In fact in the year ended 31 March, not a single Indian company opted for equity offerings; on the other hand, 29 firms raised Rs60,534 crore by selling bonds overseas, shows data from Prime Database. While the latter is thriving due to interest rate arbitrage making it a cheaper source of funding for firms, the former has significantly dwindled from its peak.
According to some market analysts and tax experts, a slew of factors have contributed to the change in the scenario for fundraising.
First and foremost is the development of the domestic qualified institutional placement (QIP) market, which is a more convenient and cheaper method for both the issuer and investor; also one has been seeing lot of foreign participation there. In fiscal year 2017, 22 companies mobilized Rs13,871 crore, a minor drop from Rs14,358 crore raised in the previous year. The largest QIP of FY17 was from Yes Bank Ltd, which raised Rs4,907 crore, accounting for 35% of the total QIP amount.
The next key factor is the movement in the rupee. “ADR/GDR route was popular at the time when the rupee was weaker and investors were more confident of investing in dollar or pound/euro-denominated instruments. But now the scenario has changed. The rupee has been stable or has strengthened over the past few years,” said Deepak Jasani, head (retail research) at HDFC Securities Ltd.
From the taxation perspective too, it has become an unattractive option.
“As per the guidelines proposed in 2015, conversion of ADRs/GDRs into equity may attract capital gains tax, which was not the case earlier. It should also be noted that in 2011, changes were announced to the Takeover Code which states that an investor may acquire as much as 25% in an Indian company without triggering an open offer; since an investor cannot directly acquire 24.99% in a company, the demand for GDRs, which were used to acquire shares in excess of 15%, has reduced. After the GDR debacle of Pan Asia Advisors Ltd in 2015, authorities became more vigilant and stringent,” said Sangeeta Lakhi, senior partner at law firm Rajani Associates.

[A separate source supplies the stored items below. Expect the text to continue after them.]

Calculated properties

Compound  Space group  System  Theory  Remark  Result
BaMnSc2S5  Pnma  -  DFT (r2SCAN)  -  density ρ 3.65 g/cm³; ΔE vs. competing phases 53 meV/atom; cohesive energy per atom 5.12 eV per atom
Mn3ScSi  P2_1/m  -  DFT (r2SCAN)  -  mean atomic volume 16 A^3/atom
Ge2TeS6  P2_1  -  r2SCAN+rVV10  -  density ρ 3.52 g/cm³; ΔE vs. competing phases 44 meV/atom; cohesive energy per atom 3.45 eV per atom
CrIn2O3  P-3  -  r2SCAN+U  -  ΔH_f -1.6 eV per atom
Ba4Sb2O9  P2_1/c  -  DFT (r2SCAN)  -  shear modulus 26 GPa; Young's modulus E 70 GPa
CoBiSrSbO6  Pc  -  r2SCAN+U  -  calculated E_gap 3.3 eV
Mn8CoNi6O23F  P1  -  DFT (r2SCAN)  -  density ρ 5.71 g/cm³; ΔE vs. competing phases 28 meV/atom; cohesive energy per atom 4.96 eV per atom
WTiO4  C2/m  -  DFT (r2SCAN)  -  density ρ 7.65 g/cm³; ΔE vs. competing phases 27 meV/atom; cohesive energy per atom 6.69 eV per atom; total density of states (TDOS) at E_F 0.30 per eV per atom
Mn2La8Li3Sb3O24  P-1  -  r2SCAN+U  the magnetic order is undecided  magnetic moment 0.1 μB per atom
NiCoLa11Sb10Te  P1  -  DFT (r2SCAN)  with spin-orbit coupling  ΔE vs. competing phases 61 meV/atom
Zr2Cu2O5  Immm  -  DFT (r2SCAN)  -  mean atomic volume 12 A^3/atom
ThTe2I2  P-1  light: 520, lifetime: 1, gap: HSE06, bands: semilocal  AMSET (on r2SCAN's bands)  -  electron mobility (μ_e) of the cell's absorber 5.1 cm2/V·s; hole mobility in the cell 3.2 cm2/V·s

trigonal silver ruthenium sulfide AgRuS₃ (space group P3m1, #156) by r2SCAN+rVV10 -> D_calc 5.76 g/cm3, energy above the lowest-energy combination of other phases 315 meV per atom, E_coh 3.99 eV atom⁻¹, DOS at EF 0.73 per eV per atom
Hf2GeO2 (space group P-1) by r2SCAN meta-GGA -> D_calc 10.68 g/cm3, energy above the lowest-energy combination of other phases 86 meV per atom, E_coh 6.93 eV atom⁻¹, DOS at EF 0.12 per eV per atom
FeP3N6 (space group P-1) by r2SCAN+rVV10 -> D_calc 3.56 g/cm3, energy above the lowest-energy combination of other phases -23 meV per atom, E_coh 4.87 eV atom⁻¹
half-Heusler YPtSb by r2SCAN+rVV10 -> D_calc 9.55 g/cm3, E_coh 5.76 eV atom⁻¹
monoclinic ordered Mg₀.₂₅Hg₀.₇₅O (space group C2, #5) by r2SCAN+rVV10 -> D_calc 9.95 g/cm3, energy above the lowest-energy combination of other phases 37 meV per atom, E_coh 2.99 eV atom⁻¹
orthorhombic cerium manganese nitride Ce₂MnN₃ (space group Immm, #71) by r2SCAN meta-GGA -> D_calc 7.60 g/cm3, energy above the lowest-energy combination of other phases -108 meV per atom, E_coh 5.74 eV atom⁻¹, DOS at EF 0.70 per eV per atom
triclinic aluminum tin oxide AlSnO₂ (space group P1, #1) by r2SCAN+rVV10 -> D_calc 5.40 g/cm3, energy above the lowest-energy combination of other phases 55 meV per atom, E_coh 5.64 eV atom⁻¹, DOS at EF 0.04 per eV per atom
orthorhombic lanthanum silver antimonide LaAg₃Sb₂ (space group Pmma, #51) by r2SCAN+rVV10 -> D_calc 8.39 g/cm3, energy above the lowest-energy combination of other phases 33 meV per atom, E_coh 3.76 eV atom⁻¹, DOS at EF 0.28 per eV per atom
monoclinic technetium nickel silicide TcNiSi₂ (space group C2, #5) by r2SCAN meta-GGA -> D_calc 7.32 g/cm3, energy above the lowest-energy combination of other phases 66 meV per atom, E_coh 5.55 eV atom⁻¹, DOS at EF 0.31 per eV per atom
triclinic aluminum molybdenum oxide AlMo₃O₆ (space group P1, #1) by r2SCAN meta-GGA -> D_calc 5.97 g/cm3, energy above the lowest-energy combination of other phases 128 meV per atom, E_coh 5.88 eV atom⁻¹
triclinic AgGeF₃ (space group P1, #1) by r2SCAN meta-GGA -> D_calc 5.44 g/cm3, energy above the lowest-energy combination of other phases 37 meV per atom, E_coh 3.79 eV atom⁻¹, DOS at EF 0.05 per eV per atom
cubic LaCu₃Ta₂Tc₂O₁₂ (space group Pn-3, #201) by r2SCAN+U -> D_calc 7.94 g/cm3, energy above the lowest-energy combination of other phases 91 meV per atom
Q: What does r2SCAN+rVV10 give for monoclinic C12H22IPSi (P2_1)?
A: The E_form is -0.2 eV/atom.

Crystal	Case	Method	Remark	Enthalpy of mixing from the two-dimensional end members MoWS4 and ReWS4 of the same structure type [meV per atom]
ReMoW2S8	sheet	r2SCAN	doubtful: the cell and its end members may not have kept one structure	3.261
r²SCAN gives GaCu2Pd3 [Cmmm, #65] a DOS at the Fermi level of 0.27 per eV per atom. r2SCAN+rVV10 gives AgB2F8 [C2/m, #12] (remark: elastically unstable) a C46 of -2.8 GPa. r²SCAN gives Ac3CmZr4O14 [R-3m, #166] a Bader volume averaged over Ac sites of 20.9 Å³, an average Bader volume of Cm of 17.8 Å³, a Bader volume averaged over Zr sites of 10.3 Å³ and a Bader volume averaged over O sites of 14.6 Å³. r²SCAN gives Bi2TaO5F [Pca21] an energy above the convex hull of 0.0 meV per atom, a cohesive energy (E_coh) of 5.33 eV per atom, a ρ_calc of 9.47 g cm⁻³ and a heat of formation with spin-orbit effects included of -2.157 eV per atom.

Simulation summary

We ran PBEsol on Hf4AuSiC2 [P-6m2] and found that its density of states N(E) averaged over approximately E_F ± 0.2 eV is 0.472 states/eV per atom, its Voigt–Reuss–Hill shear modulus is 82.87 GPa, its Young's modulus E in the Hill approximation is 214.4 GPa, its elastic modulus C11 is 291.4 GPa, its elastic modulus C12 is 102.3 GPa and its elastic modulus C13 is 116.6 GPa.

We ran TPSS on MoCoP [P-62m] and found that its density of states N(E) averaged over approximately E_F ± 0.2 eV is 0.676 states/eV per atom.

We ran PBEsol+DMFT on NaLi2MoF6 [R-3] and found that its largest local d moment surviving at long times in the paramagnet is 2.877 μB and its maximum short-time (τ = 0) d-shell moment is 2.969 μB.

When Ta2Ru [I4/mcm] is calculated with MS-PBEl, the density of states N(E) averaged over approximately E_F ± 0.2 eV is 0.928 states/eV per atom.

We ran HSE06 on Ti3Mn [Immm] and found that its density of states N(E) averaged over approximately E_F ± 0.2 eV is 0.447 states/eV per atom and its avg. Fermi velocity v_F is 4.246 10⁵ m/s.

When Al4PAsSb2 [P3m1] is calculated with HSE06, the average volume per atom is 25.3 Å3/atom.

When zinc-blende ZnS [F-43m] is calculated with LDA, the calculated E_gap is 2.06 eV. As measured, it has a band gap of 3.68 eV (zinc blende, direct, bulk).

When AgSnGaF6 [P3] (biaxially strained by +3% in the (0001) plane, cell otherwise fixed) is calculated with r2SCAN (remark: doubtful: two programs disagree under PBEsol), the mean nearest-neighbor separation is 2.020 Å and the distance from silver to the furthest atom in its first coordination sphere is 2.629 Å.

We ran HSE06 on Pd2PtAg [P4/mmm] and found that its heat of formation is -0.04 eV per atom.

We ran MACE-MPA-0 (machine-learned potential) on BaLaCd2Sn2 [P-3m1] (remark: without LO-TO splitting) and found that its top zone-centre optical mode is 145 cm-1.

When PtNi [R-3m] (under biaxial strain of +1% in the (11-20) plane) is calculated with GAM, the average volume per atom is 14.0 Å3/atom.

We ran B3PW91 on CsKPdCl4 [Pmmm] (biaxially strained by +3% in the (001) plane, cell otherwise fixed) and found that its calculated lowest direct band-gap energy E_dir is 3.580 eV.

First-principles data

tetragonal ZrO2, migration of the nitrogen interstitial, q = +3 by hybrid DFT (HSE06) (remark: The lowest form's or the saddle's largest moves, in the smaller cell and then in HSE06, add up to over 0.8 Å, so HSE06's value is less sure; In earlier runs, with structures that HSE06 relaxed itself, its barrier was 1.01 eV, so r2SCAN's may not suit this or the later methods; this method missed its lab check) => 3D migration barrier 1.16 eV
zinc-blende ZnS, migration of the manganese interstitial, q = +2, unpaired electrons: 5 by RPA+ on r2SCAN's orbitals (remark: this method missed its lab check) => 3D migration barrier 0.86 eV
polar orthorhombic HfO2, migration of the silicon interstitial, q = +4 by RPA+ on HSE06's orbitals (remark: this method missed its lab check) => migration barrier along [0 0 1] 1.80 eV
SiC, O migration by the vacancy mechanism, 4H, on C's site, paired with a vacancy of C, charge 0 by hybrid DFT (HSE06) (remark: this method missed its lab check) => energy barrier for diffusion within the (0 0 1) plane 3.23 eV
cubic Rb2KCoH6 in No. 225, (110) surface plane, 11.7 Å film / r2SCAN+rVV10 / ionization energy 2.9 eV
hexagonal Ca3SeC3 in No. 187, (11-20) surface plane, 10.1 Å film / r2SCAN+D3(BJ)-ATM / ionization energy 3.3 eV
rhombohedral Ge2AlTaO6 in No. 146, 2D form, 2 layers / vdW-DF-C09 (remark: doubtful) / ionization energy 5.5 eV
LiTlCl4 in C2/m, sheet, 2 layers / HISS / ionization energy 9.4 eV
In4PAs3 in Pmn21, (010) surface, 17.1 Å film / HISS / ionization energy 5.5 eV
Ca2MgPAs in Cmc21, (110) surface, 12.2 Å film / HISS / ionization energy 3.6 eV
CdSn2O2Br2, nitrogen-on-oxygen substitution in a sheet, 10% N / LDA / ionization energy 6.0 eV
CaBe2N2 in I4/mcm, (100) surface, 11.1 Å film / PBEsol / ionization energy 5.3 eV
ScInS3, neutral missing scandium atom in a sheet, 20-atom cell / HSE06 (remark: doubtful: the cell, or its vacuum, may be too small for this result) / ionization energy 6.9 eV
Pb6S2SeTe3 in C2/m, (010) surface, 19.7 Å film / r2SCAN / ionization energy 4.7 eV
trigonal RaPbTeO6 in No. 149, (11-20) surface plane, 5.5 Å film / HSE06 / ionization energy 8.0 eV
Hf2PtSe3Te3, sheet / LDA / ionization energy 5.1 eV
Within B3LYP-D3(BJ) saddle energies with OrbMol vibrations in Eyring rates, HF/HCOOH at 175 °C and 3000 Pa (remark: the pressure is the additive's, beside 1,000 Pa of HF) is found to have a nitride etch rate via the additive pathway normalized to the total nitride etch rate of 0.99, a base-10 logarithm of the etch rate of the nitride in nm/min of -1.04 and a log₁₀ S (selectivity for nitride) of 6.07.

First-principles data

rhombohedral HfLa4O12Zr2 (R-3) by GGA-PBE => electron band mass 1.38 m_0
monoclinic S4SnZr (P2/m) by r2SCAN+rVV10 (remark: doubtful: the gap is so narrow that the bands may be inverted) => electron band mass 0.42 m_0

“The alleged need for round tripping by some promoters through ADR/GDR issues is also on the wane with the crackdown on black money globally. So, these are some factors which have led to companies refraining from taking the ADR/GDR route lately,” added Jasani of HDFC Securities.
In September 2013, the government allowed unlisted Indian companies to list abroad without having to do an initial public offering in India. However, the move failed to get the desired response due to lack of clarity on the taxation treatment, said tax experts.
Currently, 179 Indian companies are listed abroad through ADRs/GDRs. The most recent example is that of Hinduja Foundries Ltd, which raised $59.94 million via this route in March 2016. The dry spell is likely to continue given the aforementioned factors and it is unlikely for overseas equity offerings to regain the popularity they once had.